First, you might convert to a Roth if you have a year with low taxable income, so you pay tax on the conversion at a relatively modest rate. Remember, when you convert, you have to pay income taxes on the taxable sum converted.
That brings us to the second reason you might convert: Suppose that, in the past, you hadn’t been eligible to fund either a tax-deductible IRA or a Roth IRA, so you ended up making nondeductible contributions to your traditional IRA. When you convert, you don’t have to pay taxes on those nondeductible contributions. In fact, some high income earners regularly fund nondeductible IRAs and then convert them to a Roth, a strategy known as the “backdoor Roth IRA.” But be warned: For tax purposes, you can’t pick which IRA to convert. Instead, you have to assume that the money comes proportionally from all your IRAs combined—which might mean a larger tax bill than you had hoped. There’s more on that in the next section.
Third, you should convert only if you have money in a regular taxable account to pay the tax bill triggered by the conversion. Using this taxable account money to pay the conversion tax should, thereafter, lower your annual tax bill. How so? Not only will your IRA withdrawals no longer be taxable, but also you’ll shrink the size of your taxable account, so that account no longer generates as big a tax bill. Think of it this way: By converting to a Roth and paying the tax bill with taxable account money, you effectively move money from your taxable account—where it’s getting taxed each year—to a Roth, where it can grow tax-free.
Finally, you might convert if we have a stretch of bad market performance. Your traditional IRA will be shrunken, and hence so too will the tax bill due upon conversion. An added bonus: If the market later rebounds, and the investments in your new Roth IRA go along for the ride, all the gains will be tax-free.

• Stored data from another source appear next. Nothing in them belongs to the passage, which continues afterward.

O -1.647 -12.336 -1.212
O -1.695 -9.038 -1.171
O -7.16 -12.286 -1.061
O 0.935 -10.791 -1.124
O -7.258 -9.206 -1.134
O 3.461 -9.186 -1.092
O -9.727 -7.619 -1.092
O -4.392 -7.646 -1.095
O 0.956 -7.558 -1.089
O -7.054 -6.239 -1.137
O -1.737 -6.151 -1.072
O -4.467 -4.627 -1.133
O 0.779 -4.581 -1.083
O -1.732 -2.998 -1.082
Sn -5.324 -12.258 -0.084
Sb -2.656 -10.735 -0.11
Sn -5.322 -15.327 -0.011
Sn 0.017 -12.298 -0.043
Sn -7.986 -10.746 0.013
Sn 2.643 -10.726 0.003
Sn -7.987 -7.679 0.012
Sn -2.653 -7.664 0.014
Sn 2.662 -7.653 0.033
Sn -5.312 -6.157 -0.028
Sn -0.005 -6.122 0.03
Sn -0.014 -3.054 0.047
O -3.595 -15.414 1.102
O -6.136 -13.796 1.078
O -0.802 -13.826 1.079
O -3.622 -12.327 1.098
O 1.731 -12.209 1.107
O -6.222 -10.783 1.06
O -0.907 -10.814 1.056
O 4.367 -10.777 1.134
O -8.787 -9.211 1.137
O 1.836 -9.195 1.121
O -6.248 -7.606 1.105
O -3.582 -6.161 1.094
O 1.743 -6.162 1.121
O -3.46 -9.087 1.241
O -0.911 -7.582 1.15
O -0.814 -4.592 1.153
Sn -2.66 -13.828 2.19
Sn -5.307 -9.191 2.217
Sn -0.018 -9.236 2.196
Sn -2.677 -4.606 2.217
Sn -0.061 -12.288 4.668
Sn -2.674 -7.665 4.672
O 0.911 -13.877 5.752
O -1.769 -9.259 5.788

P in place of one Sn atom (O36PSn23, charge -1), loosely relaxed in r2SCAN+rVV10:
60
Lattice="5.314 -9.2041 0 -2.657 -7.6701 6.8674 -7.971 -1.534 -6.8674" pbc="T T T"
O -3.603 -9.348 -5.785
O -6.18 -4.456 -5.759
P -3.205 -10.752 -4.745
O -1.703 -10.742 -4.708
Sn -5.29 -6.093 -4.662
Sn -5.133 -9.193 -2.392
Sn -0.018 -9.201 -2.307
Sn -2.664 -13.884 -2.198
Sn -2.659 -4.568 -2.22
O -6.933 -9.216 -1.417
O 0.897 -10.842 -1.189
O -1.826 -9.206 -1.167
O 3.398 -9.183 -1.213
O 0.899 -7.551 -1.16
O -4.508 -13.841 -1.096
O -1.729 -12.269 -1.127
O -4.365 -10.839 -1.142
O -9.708 -7.634 -1.14
O -4.32 -7.588 -1.136
O -1.712 -6.15 -1.131
O -4.499 -4.623 -1.126
O 0.839 -4.531 -1.115
O -1.695 -2.985 -1.083
O -7.058 -12.182 -1.028
O -7.071 -6.262 -1.044
Sn -2.645 -10.761 -0.053
Sn 2.616 -10.717 -0.075
Sn 2.617 -7.659 -0.055
Sn -5.257 -15.412 0.034
Sn -5.299 -12.29 0.019
Sn 0.001 -12.3 -0.016
Sn -7.901 -10.55 0.015
Sn -7.92 -7.872 0.024
Sn -2.613 -7.662 -0.026
Sn -5.304 -6.182 -0.002
Sn 0.015 -6.067 -0.018
Sn 0.064 -2.97 0.022
O 1.78 -9.196 1.038
O -3.528 -15.49 1.115
O -0.767 -13.831 1.134
O -3.536 -12.242 1.109
O 1.752 -12.192 1.09
O -0.911 -10.803 1.071
O 4.362 -10.602 1.072
O -3.382 -9.215 1.102
O -0.891 -7.563 1.099
O -3.534 -6.178 1.092
O 1.755 -6.164 1.092
O -0.769 -4.523 1.124
O -6.072 -13.873 1.16
O -6.136 -10.82 1.171
O -6.124 -7.64 1.173
Sn -2.632 -13.873 2.198
Sn -5.19 -9.232 2.247
Sn -0.009 -9.205 2.193
Sn -2.636 -4.59 2.2
Sn -2.674 -7.648 4.61
Sn 0.044 -12.203 4.697
O -1.735 -9.218 5.713
O 0.96 -13.862 5.791

P in place of one Sn atom (O36PSn23, charge -3), loosely relaxed in r2SCAN+rVV10:
60
Lattice="5.314 -9.2041 0 -2.657 -7.6701 6.8674 -7.971 -1.534 -6.8674" pbc="T T T"
O -3.651 -9.344 -5.766
O -6.239 -4.799 -5.568
P -3.358 -10.731 -4.706
Sn -5.289 -6.286 -4.569
O -1.89 -10.658 -4.415
Sn -5.191 -9.187 -2.353
Sn -0.008 -9.221 -2.362
Sn -2.671 -4.563 -2.231
Sn -2.64 -13.939 -2.147
O -6.923 -9.225 -1.343
O 3.353 -9.188 -1.272
O 0.909 -10.87 -1.232
O -4.342 -10.844 -1.164
O -1.804 -9.203 -1.204
O 0.889 -7.546 -1.216
O -1.687 -6.172 -1.203
O 0.89 -4.546 -1.156
O -4.484 -13.829 -1.072
O -1.716 -12.277 -1.118
O -6.997 -12.245 -1.124
O -9.752 -7.618 -1.119
O -4.321 -7.586 -1.111
O -4.506 -4.633 -1.117
O -1.696 -3.055 -1.065
O -7.069 -6.24 -0.929
Sn -2.63 -10.75 -0.084
Sn 2.657 -10.746 -0.124
Sn 2.601 -7.684 -0.103
Sn -2.588 -7.646 -0.062
Sn 0.03 -6.04 -0.059
Sn -5.309 -12.281 0.024
Sn 0.019 -12.296 -0.013
Sn -7.952 -10.597 -0.048
Sn 0.202 -2.906 -0.033
Sn -5.255 -15.396 0.061
Sn -5.287 -6.183 0.063
Sn -7.961 -7.84 0.275
O 4.392 -10.566 1.032
O 1.765 -9.234 0.968
O -3.452 -6.123 1.048
O -0.785 -4.514 1.037
O -6.125 -13.86 1.133
O -3.539 -12.17 1.123
O 1.763 -12.165 1.087
O -6.103 -10.772 1.131
O -0.895 -10.783 1.051
O -3.318 -9.199 1.079
O -0.87 -7.56 1.057
O 1.721 -6.275 1.1
O -0.738 -13.794 1.171
O -3.611 -15.26 1.265
O -5.949 -7.604 1.341
Sn 0.015 -9.186 2.171
Sn -2.562 -4.558 2.179
Sn -2.618 -13.733 2.262
Sn -5.093 -9.282 2.269
Sn -2.739 -7.538 4.501
Sn 0.081 -12.249 4.652
O -1.974 -9.272 5.291
O 0.956 -13.876 5.788

P in place of one Sn atom (O36PSn23, charge -2, atomic moments summing to 0.8 μB), loosely relaxed in r2SCAN+rVV10:
60
Lattice="5.314 -9.2041 0 -2.657 -7.6701 6.8674 -7.971 -1.534 -6.8674" pbc="T T T"
O -3.624 -9.361 -5.778
O -6.209 -4.573 -5.727
P -3.262 -10.744 -4.733
O -1.764 -10.715 -4.623
Sn -5.3 -6.152 -4.641
Sn -5.161 -9.183 -2.383
Sn -0.017 -9.209 -2.333
Sn -2.666 -13.885 -2.193
Sn -2.672 -4.573 -2.23
O -6.933 -9.211 -1.412
O -4.361 -10.836 -1.154
O 0.895 -10.85 -1.205
O -1.82 -9.201 -1.186
O 3.376 -9.188 -1.226
O -9.753 -7.62 -1.167
O 0.894 -7.558 -1.178
O -1.709 -6.163 -1.159
O -4.515 -13.827 -1.103
O -1.723 -12.261 -1.139
O -4.32 -7.581 -1.133
O -4.499 -4.623 -1.122
O 0.832 -4.545 -1.136
O -1.712 -3.009 -1.078
O -7.051 -12.207 -1.041
O -7.064 -6.226 -1.031
Sn -2.643 -10.754 -0.072
Sn 2.617 -10.726 -0.085
Sn 2.611 -7.668 -0.068
Sn -5.261 -15.403 0.031
Sn -5.303 -12.284 0.023
Sn 0.002 -12.3 -0.018
Sn -7.915 -10.569 0.034
Sn -2.611 -7.658 -0.041
Sn -5.305 -6.181 0.017
Sn 0.012 -6.069 -0.035
Sn 0.072 -2.973 0.009
Sn -7.94 -7.845 0.077
O 1.765 -9.207 1.018
O -6.098 -13.871 1.149
O -0.76 -13.816 1.142
O -3.526 -12.222 1.099
O 1.745 -12.182 1.094
O -0.91 -10.796 1.059
O 4.357 -10.594 1.068
O -3.352 -9.211 1.092
O -0.89 -7.568 1.084
O -3.51 -6.16 1.077
O 1.735 -6.203 1.094
O -0.788 -4.537 1.102
O -3.565 -15.375 1.156
O -6.089 -10.815 1.193
O -6.063 -7.632 1.225
Sn -2.63 -13.815 2.22
Sn -0.013 -9.202 2.189
Sn -2.628 -4.586 2.203
Sn -5.142 -9.238 2.264
Sn -2.7 -7.636 4.571
Sn 0.045 -12.21 4.689
O -1.789 -9.235 5.642
O 0.942 -13.86 5.795

P in place of one Sn atom (O36PSn23, atomic moments summing to 0.8 μB), loosely relaxed in r2SCAN+rVV10:
60
Lattice="5.314 -9.2041 0 -2.657 -7.6701 6.8674 -7.971 -1.534 -6.8674" pbc="T T T"
O -3.572 -9.092 -5.701
O -6.247 -4.521 -5.704
Sn -2.645 -10.719 -4.593
Sn -5.246 -6.102 -4.627
Sn -5.366 -9.245 -2.27
Sn -2.638 -13.768 -2.207
Sn 0.06 -9.166 -2.234
Sn -2.64 -4.577 -2.199
O -4.499 -10.767 -1.225
O -1.67 -9.164 -1.195
O -4.462 -13.786 -1.096
O -7.102 -12.233 -1.091
O 0.891 -10.796 -1.064
O -7.231 -9.223 -1.144
O 3.446 -9.197 -1.055
O -4.376 -7.701 -1.123
O -9.731 -7.598 -1.079
O 0.959 -7.554 -1.093
O -7.021 -6.227 -1.12
O -1.725 -6.179 -1.119
O -4.489 -4.626 -1.111
O 0.783 -4.56 -1.087
O -1.801 -12.271 -1.015
O -1.768 -3.002 -1.046
Sn -5.278 -12.192 -0.092
Sn -2.595 -7.786 -0.113
Sn -5.301 -15.298 0.028
Sn -0.056 -12.298 -0.03
Sn -7.994 -10.736 0.015
Sn -7.967 -7.68 -0.009
Sn 2.663 -7.638 0.048
Sn -5.272 -6.201 -0.032
Sn -0.003 -6.114 0.019
Sn 2.612 -10.734 0.065
Sn -0.027 -3.05 0.066
P -2.624 -10.808 0.307
O -3.466 -11.965 1.05
O -3.281 -9.468 1.024
O -3.537 -15.379 1.115
O -0.757 -13.875 1.148
O -6.029 -13.712 1.123
O -1.195 -10.852 1.066
O -6.24 -10.791 1.117
O -8.778 -9.194 1.148
O -6.213 -7.662 1.1
O -0.92 -7.599 1.142
O -3.54 -6.335 1.077
O 1.739 -6.142 1.138
O 1.641 -12.204 1.158
O 4.35 -10.783 1.176
O 1.803 -9.173 1.159
O -0.84 -4.607 1.157
Sn -2.561 -13.863 2.231
Sn -5.305 -9.251 2.203
Sn -0.031 -9.146 2.247
Sn -2.707 -4.685 2.207
Sn -0.04 -12.265 4.669
Sn -2.699 -7.655 4.695
O 0.927 -13.832 5.788
O -1.783 -9.252 5.796

P in place of one Sn atom (O36PSn23, charge +1), relaxed in r2SCAN+rVV10:
60
Lattice="5.314 -9.2041 0 -2.657 -7.6701 6.8674 -7.971 -1.534 -6.8674" pbc="T T T"
O -6.203 -4.552 -5.786
O -3.585 -9.129 -5.737
Sn -2.633 -10.745 -4.66
Sn -5.28 -6.138 -4.672
Sn -2.665 -13.711 -2.186
Sn -5.246 -9.231 -2.196
Sn -0.085 -9.249 -2.182
Sn -2.695 -4.61 -2.202
O -4.477 -13.777 -1.11
O -6.952 -12.162 -1.143
O 0.878 -10.799 -1.109
O -7.124 -9.186 -1.135
O 3.451 -9.21 -1.104
O -9.703 -7.601 -1.096
O -4.383 -7.63 -1.116
O 0.896 -7.644 -1.116
O -1.759 -6.288 -1.147
O -7.053 -6.153 -1.112
O -4.58 -4.559 -1.125
O 0.797 -4.6 -1.137
O -1.77 -3.028 -1.087
O -1.904 -11.971 -0.98
O -4.091 -10.769 -0.989
O -1.97 -9.471 -0.987
Sn -5.305 -15.324 0.016
Sn -5.225 -12.22 -0.002
Sn -0.087 -12.23 0.009
Sn -7.95 -10.732 -0.029
P -2.658 -10.735 0.001
Sn 2.633 -10.745 0.017
Sn -2.663 -7.762 -0.003
Sn -7.952 -7.656 0.001
Sn 2.644 -7.672 0.008
Sn -5.311 -6.131 -0.007
Sn -0.018 -6.145 -0.026
Sn -0.001 -3.069 -0.004
O -3.408 -11.961 0.995
O -1.218 -10.77 0.989
O -3.343 -9.465 0.995
O -3.549 -15.36 1.111
O -0.818 -13.793 1.122
O -6.031 -13.747 1.137
O 1.646 -12.183 1.137
O -6.196 -10.777 1.087
O 4.384 -10.807 1.117
O -8.753 -9.207 1.108
O 1.797 -9.212 1.12
O -6.197 -7.628 1.108
O -0.938 -7.64 1.097
O -3.578 -6.259 1.102
O 1.717 -6.189 1.102
O -0.837 -4.618 1.095
Sn -2.642 -13.727 2.193
Sn -5.23 -9.252 2.179
Sn -0.077 -9.243 2.192
Sn -2.675 -4.622 2.201
Sn 0.014 -12.242 4.659
Sn -2.676 -7.651 4.664
O -1.732 -9.265 5.741
O 0.92 -13.839 5.779

P in place of one Sn atom (O36PSn23, charge +1), loosely relaxed in HSE06:
60
Lattice="5.314 -9.2041 0 -2.657 -7.6701 6.8674 -7.971 -1.534 -6.8674" pbc="T T T"
O -3.411 -9.425 -5.842
O -6.238 -4.526 -5.753
P -2.65 -10.737 -5.142
Sn -5.3 -6.148 -4.654
Sn -2.646 -13.744 -2.21
Sn -5.295 -9.207 -2.168
Sn -0.065 -9.204 -2.211
Sn -2.672 -4.598 -2.154
O 3.432 -9.202 -1.182
O -9.684 -7.585 -1.179
O -4.498 -13.777 -1.109
O -7.039 -12.247 -1.086
O -1.733 -12.202 -1.06
O -4.409 -10.793 -1.053
O 0.901 -10.8 -1.108
O -7.197 -9.209 -1.058
O -1.869 -9.195 -1.075
O -4.396 -7.615 -1.059
O 0.895 -7.615 -1.101
O -7.035 -6.172 -1.114
O -1.743 -6.18 -1.056
O -4.496 -4.593 -1.063
O 0.827 -4.622 -1.103
O -1.704 -2.973 -1.048
Sn -5.275 -15.337 -0.048
Sn -5.316 -12.281 0.043
Sn 0.008 -12.263 0.039
Sn -7.987 -10.77 -0.034
Sn -2.66 -10.735 0.04
Sn 2.638 -10.71 -0.039
Sn -2.658 -7.667 0.048
Sn 2.638 -7.697 -0.04
Sn -7.977 -7.636 -0.042
Sn -5.32 -6.135 0.031
Sn 0.006 -6.138 0.028
Sn 0.041 -3.07 -0.022
O 4.559 -10.513 1.019
O -9.113 -9.205 1.015
O -3.588 -15.42 1.094
O -6.111 -13.874 1.122
O -0.795 -13.803 1.15
O 1.787 -12.166 1.129
O -6.301 -10.805 1.131
O -0.915 -10.79 1.14
O 1.886 -9.203 1.11
O -6.292 -7.626 1.123
O -3.591 -6.195 1.147
O 1.783 -6.225 1.107
O -0.769 -4.556 1.132
O -3.592 -12.208 1.156
O -3.466 -9.205 1.158
O -0.913 -7.589 1.156
Sn -2.651 -13.827 2.221
Sn -5.322 -9.216 2.22
Sn 0.031 -9.207 2.221
Sn -2.636 -4.599 2.217
Sn -2.664 -7.668 4.606
Sn 0.006 -12.285 4.671
O -1.715 -9.304 5.686
O 0.951 -13.917 5.79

A frequent question asked by those age 70½ and older: Can you convert a traditional IRA to a Roth—and count the conversion toward that year’s required minimum distribution? The answer, alas, is no. We discuss required minimum distributions in more detail later in this chapter.
Our Humble Opinion: We’re huge fans of Roth accounts. If you have a year with relatively little taxable income, consider converting a portion of your traditional IRA to a Roth. In retirement, you might tap your Roth if you have a year with high expenses and you don’t want to pull money from traditional retirement accounts, which could nudge you into a higher tax bracket. Better still, try not to spend your Roth—and instead bequeath it to your favorite relative.